Problems in Web Scraping

Challenges in Web Scraping

As the developer of this project, I encountered several technical challenges related to bandwidth, memory usage, and CPU utilization. Below is a summary of these issues.

1. Bandwidth Limitations

Problem: Scraping multiple websites simultaneously using Playwright resulted in timeouts due to bandwidth bottlenecks when opening numerous browser tabs in parallel.

Example: Scraping 100 domains at once led to timeouts on 30% of the websites.

2. Memory Leaks in Playwright

Problem: Running the scraper for extended periods caused Playwright to leak memory, leading to excessive RAM usage and eventually crashing the system.

Example: After 10 hours of continuous scraping, RAM usage reached 90%, causing the process to stop.

3. CPU Bottleneck

Problem: My local setup with a 4-core CPU couldn’t handle the high concurrency of scraping hundreds of websites, resulting in slow performance.

Example: The CPU usage consistently maxed out, significantly increasing scraping times.

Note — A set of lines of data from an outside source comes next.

# A fitted model's guesses for materials that may not exist

- Ga4 In1 S5 Sc2 Te3 [P-1, No. 2], neutral In-site vacancy (V_In), In-rich: ML-r2SCAN+rVV10 defect formation energy 0.7 eV
- Au1 P1 Pt5 [P4/mmm, No. 123], neutral Pt-site vacancy (V_Pt), Pt-rich: ML-DFT-r2SCAN defect formation energy 0.5 eV
- Al2 W1 [P6222, No. 180], neutral W-site vacancy (V_W), W-rich: ML-DFT-r2SCAN defect formation energy 1.7 eV
- Hf1 S8 W4 [F-43m, No. 216], neutral S-site vacancy (V_S), S-rich: ML-r2SCAN+rVV10 defect formation energy 3.8 eV
- Ge1 Te3 Zr4 [Cmmm, No. 65], neutral Te-site vacancy (V_Te), Te-rich: ML-r2SCAN+rVV10 defect formation energy 3.7 eV
- Cd1 Si1 Te4 V2 [I-42m, No. 121], neutral vanadium-site vacancy (v_V), V-rich: ML-DFT-r2SCAN defect formation energy 1.4 eV
- Cu1 F7 In1 Na2 [C2/c, No. 15], neutral F-site vacancy (V_F), F-rich: ML-DFT-r2SCAN defect formation energy 3.9 eV
- LaTa7O19 [Amm2], neutral La vacancy, La-rich: ML-DFT-r2SCAN defect formation energy 13.3 eV
- Co1 In1 Ir1 Zr1 [F-43m, No. 216], neutral Ir-site vacancy (V_Ir), Ir-rich: ML-DFT-r2SCAN defect formation energy 1.8 eV
- ordered Ba0.25Sr0.75TiO3 [P4/mmm, No. 123], neutral Ba-site vacancy (V_Ba), Ba-rich: ML-DFT-r2SCAN defect formation energy 9.1 eV
- Hf8W3N4O35 [P-1], neutral O vacancy, O-rich: ML-r2SCAN+rVV10 defect formation energy 1.1 eV
- LaScIn6 [P4/mmm], neutral In vacancy, In-rich: ML-DFT-r2SCAN defect formation energy 0.7 eV
- Cu1 Ti1 V2 [P4mm, No. 99], neutral Cu-site vacancy (v_Cu), Cu-rich: ML-DFT-r2SCAN defect formation energy 1.5 eV
- O6 Pd1 Rh2 Zn1 [Amm2, No. 38], neutral O-site vacancy (V_O), O-rich: ML-DFT-r2SCAN defect formation energy 2.4 eV
- Sr2Fe4CuSb3 [P-4m2], neutral Fe vacancy, Fe-rich: ML-DFT-r2SCAN defect formation energy 0.0 eV
- Ba3 Ni8 Rh6 Y8 [Ama2, No. 40], neutral Ni-site vacancy (V_Ni), Ni-rich: ML-DFT-r2SCAN defect formation energy 0.3 eV
- ordered Mg0.25Hg0.75Se [I-42m, No. 121], neutral Se-site vacancy (V_Se), Se-rich: ML-r2SCAN+rVV10 defect formation energy 1.8 eV
- Ge1 O16 Ru7 [Immm, No. 71], neutral O-site vacancy (V_O), O-rich: ML-DFT-r2SCAN defect formation energy 3.6 eV
- Ta2FeS6 [Amm2], neutral S vacancy, S-rich: ML-r2SCAN+rVV10 defect formation energy 1.9 eV
- Na6 O6 W1 [C2/m, No. 12], neutral O-site vacancy (V_O), O-rich: ML-r2SCANh defect formation energy 5.6 eV
- Gd2 O2 Ti1 [I4/mmm, No. 139], neutral O-site vacancy (V_O), O-rich: ML-DFT-r2SCAN defect formation energy 6.6 eV
- Ga9 La3 Pt2 [Immm, No. 71], neutral Ga-site vacancy (V_Ga), Ga-rich: ML-DFT-r2SCAN defect formation energy 1.0 eV
- V9Sb7O32 [P-1], neutral O vacancy, O-rich: ML-r2SCAN+U defect formation energy 3.1 eV
- Ag2 Ge1 K2 Se4 [P1, No. 1], neutral Se-site vacancy (V_Se), Se-rich: ML-r2SCAN+rVV10 defect formation energy 1.5 eV
- Ca1 F1 P1 Zn1 [P4/nmm, No. 129], neutral Ca-site vacancy (V_Ca), Ca-rich: ML-DFT-r2SCAN defect formation energy 5.4 eV
- Bi4 Cu2 O1 [Fd-3m, No. 227], neutral O-site vacancy (V_O), O-rich: ML-DFT-r2SCAN defect formation energy 2.5 eV
- Mg2ZnN2 [R-3m], neutral N vacancy, N-rich: ML-DFT-r2SCAN defect formation energy 2.1 eV
- Co1 Ge1 Th1 [P63/mmc, No. 194], neutral Th-site vacancy (V_Th), Th-rich: ML-DFT-r2SCAN defect formation energy 3.7 eV
- eringaite (Ca3Sc2Si3O12), neutral Si-site vacancy (V_Si), Si-rich: ML-DFT-r2SCAN defect formation energy 13.8 eV
- Ag2 F1 Si2 [I4/mmm, No. 139], neutral Si-site vacancy (V_Si), Si-rich: ML-DFT-r2SCAN defect formation energy 0.3 eV
- Cu1 Ge1 Zr1 [I4/mmm, No. 139], neutral Ge-site vacancy (V_Ge), Ge-rich: ML-DFT-r2SCAN defect formation energy 3.1 eV
- N3 Nb4 Sb1 [P63/mmc, No. 194], neutral N-site vacancy (V_N), N-rich: ML-DFT-r2SCAN defect formation energy 1.7 eV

{"compound": "ZrPtZnMg", "space_group": "F4̄3m, no. 216", "method": "ML-r²SCAN", "R(550 nm) [%]": 43.6}
{"compound": "Ca₂Zn₂As", "space_group": "C2/m, no. 12", "method": "ML-r²SCAN", "R(550 nm) [%]": 42.8}
{"compound": "Rh₅Pt₂Al", "space_group": "Pbam, no. 55", "method": "ML-r²SCAN", "R(550 nm) [%]": 73.6}
{"compound": "Sc2TiAgN", "space_group": "Pm-3m", "method": "ML-r²SCAN", "R(550 nm) [%]": 48.2}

Learned estimates of DFT results for real and hypothetical materials (not simulated directly)

Pd2Ac5 (space group C2/c), (100)-oriented surface by ML-r2SCAN meta-GGA -> E_surf 0.72 J m-2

Output of a DFT surrogate for possibly hypothetical materials (not first-principles results).

With ML-DFT (r2SCAN), we obtain for Am₃Cu₂Au₅ (C2/m, monoclinic) a density ρ of 14.5 g cm⁻³.
Calculations on CeTi₃O₈ (P-1, triclinic) with ML-DFT (r2SCAN) yield a density ρ of 4.90 g cm⁻³.
Calculations on ZrSiAl (Imma, orthorhombic) with ML-DFT (r2SCAN) yield a density ρ of 4.74 g cm⁻³.
Calculations on ZnAg2Ge (P4/mmm) with ML-DFT (r2SCAN) yield a density ρ of 8.80 g cm⁻³.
Task: estimate the ML-r2SCAN+rVV10 with HSE06 band edges result for a Te-on-Ba antisite in Ba₂MgTe₃ (space group Pnma) (in the growth that favours it most) (remark: further charges may be stable).
Answer: defect formation energy at mid-gap 1.30 eV

Task: estimate the ML-r2SCAN with HSE06 band edges result for substitutional Ga on the Ni site in nickel oxide (space group P6₃mc) (in the growth that favours it most) (remark: further charges may be stable).
Answer: defect formation energy at mid-gap 0.45 eV

Task: estimate the ML model of the study of a defect (r2SCAN, against HSE06's band edges, with one trapped carrier's self-interaction removed) result for substitutional Sb on the Se site in cadmium selenite (space group Pnma) (remark: further charges may be stable).
Answer: defect formation enthalpy at mid-gap E_F under the growth conditions most favourable to the defect 1.36 eV

Task: estimate the ML model of the study of a defect (r2SCAN, against HSE06's band edges, with one trapped carrier's self-interaction removed) result for substitutional Mg on the La site in lanthanum vanadate (space group I4₁/amd) (remark: further charges may be stable).
Answer: defect formation enthalpy at mid-gap E_F under the growth conditions most favourable to the defect 2.02 eV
NdNi9Si2 (Cccm, orthorhombic) | ML-DFT-HSE06 (remark: 4f levels left out) | estimated energy gap: 0.00 eV
ordered K0.25Rb0.75VF3 (C2/m, monoclinic) | ML-DFT-HSE06 | estimated energy gap: 3.58 eV
Sr2AgReO6 (I4/m) | ML-DFT-HSE06 | estimated energy gap: 2.10 eV
KV(SO4)2 (R-3, rhombohedral) | ML-DFT-HSE06 | estimated energy gap: 3.31 eV
NaSrYS4N3Cl7 (P-1, triclinic) | ML-DFT-HSE06 | estimated energy gap: 3.51 eV
LaTi2Si2O5F9 (I4/m, tetragonal) | ML-DFT-HSE06 | estimated energy gap: 4.94 eV
CaY2HfSe6 (C2/c, monoclinic) | ML-DD-r2SCANH with spin-orbit coupling | estimated energy gap: 2.41 eV
SrMn2B2O4F4 (P1) | ML-DFT-HSE06 | estimated energy gap: 4.92 eV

compound & space group & functional & band gap E$_{g}$ neglecting spin-orbit coupling (r2SCAN) [eV] \\
\hline
Cs2PS5 & P-1 & ML-r2SCAN & 2.53 \\
Sr$_{6}$TiO$_{8}$ & Fm$\bar{3}$m & ML-r2SCAN & 3.49 \\
AlTcH$_{2}$Cl$_{6}$ & Cmcm & ML-r2SCAN & 1.57 \\
LiS$_{2}$ & I$\bar{4}$2d & ML-r2SCAN & 2.20 \\
Ca$_{3}$HfTi$_{2}$N$_{6}$ & C2/m & ML-r2SCAN & 0.54 \\
Sr$_{3}$PdSb$_{2}$ & Pnma & ML-r2SCAN & 0.36 \\
Ba3Al4NiH16I4 & R3 & ML-r2SCAN & 2.52 \\
Ag$_{2}$SOF$_{4}$ & Cmcm & ML-r2SCAN & 2.75 \\
Cs2Pd(OH)6 & P-1 & ML-r2SCAN & 2.43 \\
Ca2BAs2F & Pnma & ML-r2SCAN & 1.28 \\
Ca$_{2}$LaTaN$_{4}$ & Pmn2$_{1}$ & ML-r2SCAN & 2.52 \\
ZnIn$_{7}$PSe$_{9}$O & R3m & ML-r2SCAN & 0.49 \\
Ca$_{6}$MgO$_{7}$ & R$\bar{3}$m & ML-r2SCAN & 4.55 \\
SnRaF4 & P4/nmm, tetragonal & ML-r2SCAN & 3.84 \\
K$_{2}$(OH)Br & P2$_{1}$/m & ML-r2SCAN & 4.40 \\
CsKNaH$_{3}$ & P2$_{1}$/m & ML-r2SCAN & 3.29 \\
YAl$_{3}$Ga$_{2}$Ag$_{4}$Te$_{11}$ & P4$_{2}$/m & ML-r2SCAN & 1.30 \\
CsNaZnH$_{4}$ & P2$_{1}$/m & ML-r2SCAN & 4.32 \\
Ag3In(PO4)2 & P21/c & ML-r2SCAN & 1.81 \\
Sr$_{3}$AsBO$_{3}$ & P6$_{3}$/mmc & ML-r2SCAN & 2.48 \\
Rb$_{2}$KLaF$_{6}$ & P2$_{1}$/c & ML-r2SCAN & 7.22 \\
RbSb2Se3 & Cmce & ML-r2SCAN & 0.84 \\
KAlH$_{4}$ & P2$_{1}$/c & ML-r2SCAN & 5.38 \\
CaMgH4 & Cmcm & ML-r2SCAN & 2.92 \\
CuAsSe$_{4}$ & P$\bar{1}$ & ML-r2SCAN & 0.51 \\
Se7H7NO6Zn & C2/c & ML-r2SCAN & 2.68 \\
MgSnRuO5 & C2/c & ML-r2SCAN & 0.68 \\
BrNClO2F & P21 & ML-r2SCAN & 2.18 \\
Sr$_{2}$(SeO$_{3}$)F$_{2}$ & Pnma & ML-r2SCAN & 5.33 \\
Cs2CaYbSb2 & P-4m2 & ML-r2SCAN & 0.36 \\
CsTlBeBr$_{4}$ & P2$_{1}$/m & ML-r2SCAN & 4.39 \\
Na$_{3}$CrN$_{3}$ & Cc & ML-r2SCAN & 1.31 \\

Solution: Infrastructure Upgrade

To address all three problems—bandwidth limitations, memory leaks, and CPU bottlenecks—I upgraded to a more powerful server with the following specifications:

Improvements:

  1. Bandwidth: The 1 GBPS connection eliminated timeouts, allowing efficient concurrent scraping of hundreds of websites.
  2. Memory: The 128 GB of RAM provided sufficient headroom to prevent memory leaks from crashing the process. Additionally, I implemented periodic process restarts for memory management.
  3. CPU Performance: The 8-core processor enabled better parallelism, speeding up the scraping process.
# Example of async scraping in Playwright
async with Playwright() as p:
    browser = await p.chromium.launch()
    tasks = [scrape_page(url) for url in urls]
    await asyncio.gather(*tasks)

# Restart the browser every 100 websites to prevent memory leaks
if counter % 100 == 0:
    await browser.close()
    browser = await p.chromium.launch()

Network Performance Comparison:

Despite having a 1 GBPS connection on both my local setup and the rented server, the server consistently utilized the full bandwidth, whereas the local connection (on WiFi/Ethernet) maxed out at 400-600 Mbps. The server’s dedicated infrastructure proved far more reliable for sustained, high-performance web scraping.